Our lab also complements these soil health tests with routine nutrient analyses that are important for assessing soil fertility and cover the chemical aspects of soil health as well as indicators of soil physical health, including aggregate stability and soil texture.

3. What is the link between soil health and ecosystem services?

We are beginning to understand that improvements in soil health are associated with soil carbon sequestration and carbon stability. This is critical as the conversation around soil carbon credits (i.e. paying farmers for sequestering carbon) continues to expand across the globe. Our lab is working on a new project to understand which soil health indicators most accurately predict soil carbon sequestration in long-term agroecosystem trials across the United States.

4. How does climate change influence soil health?

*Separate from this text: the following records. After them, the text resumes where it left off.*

Calculations on LiCuMgSe2 (P3m1, No. 156) with r2SCAN yield an Eb (hydrogenic donor) of 10.2 meV, an aB* of a hydrogen-like donor of 47.9 Å and a total (electronic + ionic) dielectric constant ε0 for screening of a point charge of 14.7.
Calculations on NaBa4B3N6 (Im-3m, No. 229) with r2SCAN+rVV10 yield a calculated band gap of 2.5 eV.
With r2SCAN, we obtain for BiAuO2 (P21/m, No. 11) a bulk modulus of 62 GPa.
With r2SCAN+rVV10, we obtain for the (120) surface of Li2CdSiTe4 (Pmn21, No. 31) a γ_surf of 0.3 J/m2.
Calculations on Cd15PbGe8Si8P32 (P-4, No. 81) with r2SCANh yield a calculated E_gap with SO coupling of 1.07 eV and a crystal density of 4.36 g/cm^3.
Calculations on the (111) surface of Zr6Al2N (Fm-3m, No. 225) with r2SCAN yield a γ_surf of 1.7 J/m2.
Calculations on the (105) surface of α-ThSi2-type LaSi2 (I41/amd, No. 141) with r2SCAN yield a work function of 3.6 eV.
Calculations on Ti3TaVO11 (P21/m, No. 11) with r2SCAN+rVV10 yield a bulk modulus of 109 GPa.
Calculations on the (10-1) surface of Cs4AsCl3 (P21, No. 4) with r2SCAN+rVV10 yield a γ_surf of 0.2 J/m2.
Calculations on Y5Nb2O12 (C2/m) with r2SCAN yield a modulus of rigidity (G) of 73 GPa and a Young's modulus (Y) of 189 GPa.
Calculations on Y3SiTe6 (C2/m) with HSE06 yield a calculated minimum direct band gap of 1.99 eV and a calculated E_gap with SO coupling of 1.49 eV.
Calculations on the (110) surface of CsCl-type HfRh with r2SCAN yield a γ_surf of 1.6 J/m2.
With HSE06, we obtain for TlGaO2 (P-1, No. 2) a calculated band gap of 1.4 eV.
Calculations on Ni4Al5O (P-4m2) with r2SCAN yield a max. atomic moment of 0.10 Bohr magnetons, a μ0M of 0.01 T, an absolute DOS spin polarization at EF of 9 % and an energy of the lowest non-ferromagnetic order relative to the ferromagnetic state of 8 meV per magnetic atom.
Calculations on In8SeS5Cl6 (Cm, No. 8) with r2SCAN+rVV10 yield a total magnetic moment per atom of 0.0 μB/atom.
Calculations on ordered BaHf0.5Ti0.5O3 (Fm-3m, No. 225) with an optimally tuned hybrid with spin-orbit coupling yield a calculated band gap of 4.4 eV. In the lab, BaHf0.5Ti0.5O3 (alloy, amorphous) shows an optical gap of 4.6 eV (film, direct allowed transition fit, spectroscopic ellipsometry).
Calculations on Ti2MoHg (Fm-3m, No. 225) with r2SCAN+rVV10 yield a heat of formation of -0.1 eV atom⁻¹.
Calculations on the (100) surface of Si2O3Se (Ima2, No. 46) with r2SCAN yield a γ_surf of 1.3 J/m2.
Calculations on CsSc3In2Se6 (P-1, No. 2) with r2SCAN yield a total (electronic + ionic) dielectric constant ε0 for screening of a point charge of 15.5.
With r2SCAN, we obtain for LaPd5Cu2 (I4/mmm) a heat of formation of -0.5 eV atom⁻¹.
Calculations on Sb2Se3 (P21/c, No. 14) with r2SCAN+D4 yield a barrier height for layer gliding of 5.03 meV Å⁻² and an interlayer slip barrier (harder-to-shear interface if there are two) of 5.03 meV Å⁻².
Calculations on the (01-12) surface of eta-Hf3N2 (R-3m, No. 166) with r2SCAN yield a γ_surf of 2.5 J/m2.
Calculations on NaMg2Mo2O8(OH)·H2O (Cm, No. 8) with HSE06 yield a calculated band gap of 5.8 eV.
Calculations on the (121) surface of ZrMnFe (Imma, No. 74) with r2SCAN yield a work function of 3.8 eV.
Calculations on Zr12O4N9 (R-3m) with r2SCAN yield a cell volume per atom of 12 Å³ per atom.
With r2SCAN+rVV10, we obtain for Zn3Ga2Ge3As8 (P-4, No. 81) a bulk modulus of 73 GPa.
With r2SCAN+rVV10, we obtain for Mg3HgSe3S (R3m) a total magnetic moment per atom of 0.0 μB/atom.
With r2SCAN, we obtain for AgZn2AlTe4 (I-42m, No. 121) a bulk modulus of 49 GPa.
Calculations on Zr3O3N2 (P-1, No. 2) with PBEsol yield a modulus of rigidity (G) of 66 GPa and a Young's modulus (Y) of 176 GPa.
Calculations on Mg3SeS2 (Immm) with derived from a search for surface states (r2SCAN+rVV10) (remark: may differ on a face or cut of like energy) yield a semi-local surface gap normalised to the bulk value, Eg,surf/Eg,bulk of 93 %.
Calculations on ScIrMo4O12 (Cmm2, No. 35) with r2SCAN+U (remark: the magnetic order is undecided) yield a total magnetic moment per atom of 0.3 μB/atom.
Calculations on the (0001) surface of Ni3IrS8 (P-3m1, No. 164) (slab: large) with BEEF-vdW, on RPBE's structures yield a H adsorption energy (BEEF-vdW) of -0.08 eV, a S adsorption energy (BEEF-vdW) of 0.45 eV and a ΔE_H* − ΔE_S* from BEEF-vdW of -0.54 eV.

We are only just beginning to understand the impacts the climate extremes have on soil health. A recent study from our lab showed that drought led to reductions in several key soil health indicators, which suggests that extended periods of drought reduces the overall health of the soil. However, soil health indicators seem to recover once the drought is alleviated, especially in systems dominated by perennials.

5. What is the future of soil health research?

We strongly believe that future soil health assessments need to expand beyond university experimental stations to on-farm trials. Conducting large regional assessments of soil health on-farm is especially important for scientists to understand how soil health changes across different soil types, vast arrays of crop types, and under various management decisions. We also believe that soil health assessments should be more strongly linked with edge-of-field studies to understand how soil health is linked to water quality efforts across the Midwest, USA.